By Gemma Wilson December 18, 2019

RealChange

This article originally appeared in the December 2019 issue of Seattle magazine.

This article appears in print in the December 2019 issue as part of our Best of 2019 cover story. Click here to subscribe.

The literal meaning of Real Change was impossible to ignore at a gala breakfast celebrating 25 years of our city’s street paper this fall. “Real Change got me out of homelessness, and I can’t ask for more than that,” said Evie Lovett, one of Real Change’s 2019 vendors of the year after receiving the standing ovation that welcomed her to the stage of a Washington State Convention Center ballroom. “It gave me my life back, and I’m grateful.” (Yemane Berhe was chosen as the newspaper’s other vendor of the year.)

Since 1994, the weekly nonprofit paper has been telling the stories of an underserved population and focusing on issues of economic, racial and social justice. As vendor partners sell that paper around the city, they gain both an immediate stream of income (vendors buy papers for 60 cents and sell them for $2) and a community of colleagues and customers. Today, with more than a dozen first-place awards from the local chapter of the Society of Professional Journalists under its belt, Real Change supports the livelihoods of approximately 800 homeless and low-income people, generating more than $1 million in revenue for its vendors annually.

Tim Harris, Real Change’s founder and director, has been organizing homeless communities for more than 30 years. “I don’t need to tell you that the last few years have been particularly rough,” Harris told gala attendees. “Homelessness has been deployed as an urban wedge issue, where the politics of fear and disgust have been weaponized both in our local politics and nationally.” In addition to the award-winning paper and its multifaceted vendor program, Real Change has a tireless advocacy arm.
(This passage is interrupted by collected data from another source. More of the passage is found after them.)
Estimates from a network trained on simulations for materials that may not exist:

With ML-r2SCAN+rVV10, we obtain for the CsSiAsTe(310) surface (space group P-43m) an ionization energy of 3.85 eV.

With ML-r2SCAN+rVV10, we obtain for the (100) facet of thorium ditelluride (ThTe2) (space group P2_1/c) an ionization energy of 5.40 eV.

With ML-r2SCAN, we obtain for the (110) surface of In2TeS2 (space group Cc) an ionization energy of 5.94 eV.

Calculations on the (010) surface of BaSiP2 (space group C2/c) with ML-r2SCAN yield an ionization energy of 3.42 eV.

With ML-r2SCAN+rVV10, we obtain for the NaBa3SrSiS4(114) surface (space group I-4) an ionization energy of 3.20 eV.

Calculations on the BaAlSiO4F(10-1) surface (space group P2_1/c) with ML-r2SCAN+D4 yield an ionization energy of 6.30 eV.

A current lobbying effort, known as Everybody Poos, seeks funding in the city’s 2020 budget for five portable toilets, modeled on San Francisco’s Mobile Pit Stop Program, in service of basic human rights and dignity.
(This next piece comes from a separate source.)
A fitted model's guesses for materials that may not exist (not calculations).

La4Pt3FeCu4 (space group P-4m2) by ML-DFT (r2SCAN) → absolute value of the spin polarization at E$_F$ 1.0 %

Twenty-five years in, Real Change keeps evolving—did you know you can pay your vendor with Venmo? Earlier this year, the paper fiscally sponsored the formation of the International Network of Street Papers (INSP), a consortium designed to increase the impact and sustainability of papers across North America. “This is the best organization in the city right now. I can be a little bit biased, but I believe it is,” Lovett says. “The unspoken [people] need someone to advocate for them, and that’s what Real Change does.”